Housing Strategy and For-Profit RPs
Matt Cowen, Partner, Housing Regulation at Winckworth Sherwood said: “One of the first milestones of the year will be the publication of the Government’s long-awaited housing strategy. Its contents will have a major impact on providers’ activities, with calls from across the sector for this to provide a joined-up, outcome-based approach which tackles affordability and the urgent delivery of new homes.

“Institutional investment into the affordable housing sector will continue to grow throughout 2026, with the registration of several new high-profile For-Profit registered providers (RPs) and significant additional capital being deployed from a range of investors. The buying and selling of For-Profit RPs continues to be a growing market to watch as the year progresses.
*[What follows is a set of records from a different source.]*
Calculated properties

ordered MgTe$_{0.2}$Se$_{0.8}$ (I-4m2, #119), 300 K by r²SCAN+rVV10 -> lattice component of thermal conductivity (κ$_l$) 11 W/(m·K), k$_L$ (no isotope scattering) 12 W/(m·K), lattice thermal conductivity of a polycrystal with 100 nm grains 6.1 W/(m·K), lattice thermal diffusivity (D$_{lat}$) 8.2 mm²/s, volumetric heat capacity at constant volume 1.40 MJ/(m³ K), heat-capacity-weighted mean anharmonic linewidth relative to frequency (%) 0.74
ScInB$_2$O$_6$ (R-3, #148), 300 K by r²SCAN -> lattice component of thermal conductivity (κ$_l$) 14 W/(m·K), k$_L$ (no isotope scattering) 14 W/(m·K), lattice thermal conductivity of a polycrystal with 100 nm grains 8.1 W/(m·K), lattice thermal diffusivity (D$_{lat}$) 5.5 mm²/s, volumetric heat capacity at constant volume 2.55 MJ/(m³ K), heat-capacity-weighted mean anharmonic linewidth relative to frequency (%) 1.1
chalcopyrite In$_{0.5}$Ga$_{0.5}$Sb, 300 K by r²SCAN+rVV10 -> phonon thermal conductivity along the a axis 14 W/(m·K), κ$_{lat}$ (b axis) 14 W/(m·K), lattice thermal conductivity κ$_l$ in the c direction 13 W/(m·K); vs experiment: In0.5Ga0.5Sb (alloy, F-43m): thermal conductivity = 0.053 W/(cm K) (polycrystal, 300 K)
Tm2Ge2O7 (P41212), at 600 K by r²SCAN -> lattice component of thermal conductivity (κ$_l$) 2.5 W/(m·K), k$_L$ (no isotope scattering) 2.5 W/(m·K), lattice thermal conductivity of a polycrystal with 100 nm grains 2.0 W/(m·K), lattice thermal diffusivity (D$_{lat}$) 0.82 mm²/s, volumetric heat capacity at constant volume 3.00 MJ/(m³ K), heat-capacity-weighted mean anharmonic linewidth relative to frequency (%) 4.3
Y3Au3Bi4 (I-43d), at 300 K by r²SCAN+rVV10 -> lattice component of thermal conductivity (κ$_l$) 1.2 W/(m·K), k$_L$ (no isotope scattering) 1.2 W/(m·K), lattice thermal conductivity of a polycrystal with 100 nm grains 0.80 W/(m·K), lattice thermal diffusivity (D$_{lat}$) 0.78 mm²/s, volumetric heat capacity at constant volume 1.59 MJ/(m³ K), heat-capacity-weighted mean anharmonic linewidth relative to frequency (%) 2.0
Co$_2$Si (Pnma, #62), 300 K by r²SCAN (remark: metallic, and in good metals electrons carry most of the heat; the lattice part leaves out scattering by electrons, so may be too high) -> lattice component of thermal conductivity (κ$_l$) 9.0 W/(m·K), k$_L$ (no isotope scattering) 9.0 W/(m·K), lattice thermal conductivity of a polycrystal with 100 nm grains 6.5 W/(m·K), lattice thermal diffusivity (D$_{lat}$) 2.6 mm²/s, volumetric heat capacity at constant volume 3.46 MJ/(m³ K), heat-capacity-weighted mean anharmonic linewidth relative to frequency (%) 1.3
AlScSr$_2$O$_5$ (Cmc2$_1$, #36), 600 K by r²SCAN -> lattice component of thermal conductivity (κ$_l$) 2.7 W/(m·K), k$_L$ (no isotope scattering) 2.7 W/(m·K), lattice thermal conductivity of a polycrystal with 100 nm grains 2.3 W/(m·K), lattice thermal diffusivity (D$_{lat}$) 0.94 mm²/s, volumetric heat capacity at constant volume 2.86 MJ/(m³ K), heat-capacity-weighted mean anharmonic linewidth relative to frequency (%) 4.6
InCoSr$_2$O$_5$ (Cmc2$_1$, #36), 600 K by r²SCAN+U -> phonon thermal conductivity along the a axis 2.4 W/(m·K), κ$_{lat}$ (b axis) 1.4 W/(m·K), lattice thermal conductivity κ$_l$ in the c direction 1.4 W/(m·K)
Rh$_3$FeZn$_2$O$_8$ (R-3m, #166), 600 K by r²SCAN+U -> lattice component of thermal conductivity (κ$_l$) 14 W/(m·K), k$_L$ (no isotope scattering) 14 W/(m·K), lattice thermal conductivity of a polycrystal with 100 nm grains 8.1 W/(m·K), lattice thermal diffusivity (D$_{lat}$) 4.0 mm²/s, volumetric heat capacity at constant volume 3.50 MJ/(m³ K), heat-capacity-weighted mean anharmonic linewidth relative to frequency (%) 1.7
CoNa3O2 (P42/mnm), at 300 K by r²SCAN -> phonon thermal conductivity along the a axis 2.1 W/(m·K), κ$_{lat}$ (b axis) 2.1 W/(m·K), lattice thermal conductivity κ$_l$ in the c direction 2.4 W/(m·K)
LaBN$_2$ (P-1, #2), 300 K by r²SCAN -> phonon thermal conductivity along the a axis 3.8 W/(m·K), κ$_{lat}$ (b axis) 3.3 W/(m·K), lattice thermal conductivity κ$_l$ in the c direction 4.3 W/(m·K)
V2Fe3Ge2 (R3m), at 600 K by r²SCAN -> phonon thermal conductivity along the a axis 9.3 W/(m·K), κ$_{lat}$ (b axis) 9.3 W/(m·K), lattice thermal conductivity κ$_l$ in the c direction 8.2 W/(m·K)
CrFeTeO$_6$ (P4$_2$nm, #102), 300 K by r²SCAN+U -> phonon thermal conductivity along the a axis 24 W/(m·K), κ$_{lat}$ (b axis) 24 W/(m·K), lattice thermal conductivity κ$_l$ in the c direction 27 W/(m·K)
Y2Ti4O11 (C2/c), at 300 K by r²SCAN -> phonon thermal conductivity along the a axis 1.9 W/(m·K), κ$_{lat}$ (b axis) 3.0 W/(m·K), lattice thermal conductivity κ$_l$ in the c direction 2.4 W/(m·K)
RuCoBi$_2$O$_8$ (Cmmm, #65), 600 K by r²SCAN+U -> lattice component of thermal conductivity (κ$_l$) 5.6 W/(m·K), k$_L$ (no isotope scattering) 5.6 W/(m·K), lattice thermal conductivity of a polycrystal with 100 nm grains 4.2 W/(m·K), lattice thermal diffusivity (D$_{lat}$) 1.8 mm²/s, volumetric heat capacity at constant volume 3.16 MJ/(m³ K), heat-capacity-weighted mean anharmonic linewidth relative to frequency (%) 4.1
FeGaF6 (R-3), at 600 K by r²SCAN+U -> lattice component of thermal conductivity (κ$_l$) 4.2 W/(m·K), k$_L$ (no isotope scattering) 4.2 W/(m·K), lattice thermal conductivity of a polycrystal with 100 nm grains 3.7 W/(m·K), lattice thermal diffusivity (D$_{lat}$) 1.3 mm²/s, volumetric heat capacity at constant volume 3.25 MJ/(m³ K), heat-capacity-weighted mean anharmonic linewidth relative to frequency (%) 5.2
ZnSr$_2$Ge$_2$O$_7$ (P-42$_1$m, #113), 300 K by r²SCAN -> phonon thermal conductivity along the a axis 1.3 W/(m·K), κ$_{lat}$ (b axis) 1.3 W/(m·K), lattice thermal conductivity κ$_l$ in the c direction 0.97 W/(m·K)
Lu2Si2O7 (C2/m), at 300 K by r²SCAN -> phonon thermal conductivity along the a axis 11 W/(m·K), κ$_{lat}$ (b axis) 7.1 W/(m·K), lattice thermal conductivity κ$_l$ in the c direction 9.2 W/(m·K); vs experiment: thermal conductivity = 4.4 W/(m K) (295 K)
MgHgS2 (R3m), at 300 K by r²SCAN -> phonon thermal conductivity along the a axis 4.0 W/(m·K), κ$_{lat}$ (b axis) 4.0 W/(m·K), lattice thermal conductivity κ$_l$ in the c direction 1.5 W/(m·K)
matlockite-type BaIF (P4/nmm, #129), 300 K by r²SCAN+rVV10 -> lattice component of thermal conductivity (κ$_l$) 2.2 W/(m·K), k$_L$ (no isotope scattering) 2.2 W/(m·K), lattice thermal conductivity of a polycrystal with 100 nm grains 1.8 W/(m·K), lattice thermal diffusivity (D$_{lat}$) 1.6 mm²/s, volumetric heat capacity at constant volume 1.40 MJ/(m³ K), heat-capacity-weighted mean anharmonic linewidth relative to frequency (%) 2.8
PMCA SnZnCu$_2$S$_4$, 300 K by r²SCAN -> lattice component of thermal conductivity (κ$_l$) 10 W/(m·K), k$_L$ (no isotope scattering) 10 W/(m·K), lattice thermal conductivity of a polycrystal with 100 nm grains 4.2 W/(m·K), lattice thermal diffusivity (D$_{lat}$) 5.2 mm²/s, volumetric heat capacity at constant volume 1.91 MJ/(m³ K), heat-capacity-weighted mean anharmonic linewidth relative to frequency (%) 2.0; vs experiment: SnZnCu2S4 (I-4): thermal conductivity = 4.72 W/(m K) (300 K)
BaCuFeF7 (Cc), at 300 K by r²SCAN+U -> phonon thermal conductivity along the a axis 1.5 W/(m·K), κ$_{lat}$ (b axis) 1.4 W/(m·K), lattice thermal conductivity κ$_l$ in the c direction 1.3 W/(m·K)
Ga$_5$As$_3$Se$_3$ (Pmm2, #25), 600 K by r²SCAN+rVV10 -> phonon thermal conductivity along the a axis 6.4 W/(m·K), κ$_{lat}$ (b axis) 2.9 W/(m·K), lattice thermal conductivity κ$_l$ in the c direction 3.9 W/(m·K)
Sr3SnSe4 (Pmm2), at 300 K by r²SCAN+rVV10 -> phonon thermal conductivity along the a axis 4.0 W/(m·K), κ$_{lat}$ (b axis) 2.0 W/(m·K), lattice thermal conductivity κ$_l$ in the c direction 3.5 W/(m·K)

“2026 will also see the Government implement the results of several consultations that took place in 2025, including on Rent Convergence and the Decent Homes Standard. These will have a big impact on providers’ activities, budgets and business plans for the years ahead.”

National Housing Bank welcomed
Sarah Whitty, Partner, Housing Finance at Winckworth Sherwood commented: “Social housing providers can expect a major boost in financing following the launch of the National Housing Bank under Homes England, a dedicated financing platform designed to accelerate housing delivery across the country. The National Housing Bank is expected to channel £16bn of public investment to leverage over £53bn of private capital to back the construction of approximately 500,000 homes across England.

“For the sector, the National Housing Bank will make available £2.5bn in low-interest loans to support social and affordable housing, alongside a broad suite of debt, equity and guarantee products tailored to enable complex and large-scale developments. This represents a step-change in the funding landscape for RPs, unlocking capacity, reducing the cost of capital and accelerating delivery at scale.”

Rent Convergence
Ruby Giblin, Partner, Housing Finance  at Winckworth Sherwood said: “We expect to hear the results of the Government’s rent convergence consultation in January 2026. There is an optimism that the option to use convergence, taking into consideration local conditions, will slowly bring rents up to a ‘formula rent’ before the latest 10-year CPI+1% settlement.

“Rent convergence ended in 2014, with the then Government imposing the CPI+1% regime for social housing rent increases. Social housing providers have, against a backdrop of high inflation and the cost-of-living crisis, struggled to balance the books, fund remediation, fund new development and long-term maintenance and repairs.

“Its reintroduction is welcome news for the social housing and For-Profit providers; rents will increase along with marginally higher valuations and, consequently, the ability to secure increased borrowing. Coupled with (hopefully) further interest rate reductions, it may even contribute towards a renewed interest in capital market products.”

Building safety litigation and adjudication
Charis Beverton, Partner, Construction at Winckworth Sherwood commented: “The Building Safety Act 2022 continues to dominate the risk landscape. Issues arising under the Act are increasingly being litigated or adjudicated, particularly where funding or remediation covenants are breached due to prolonged approval timelines.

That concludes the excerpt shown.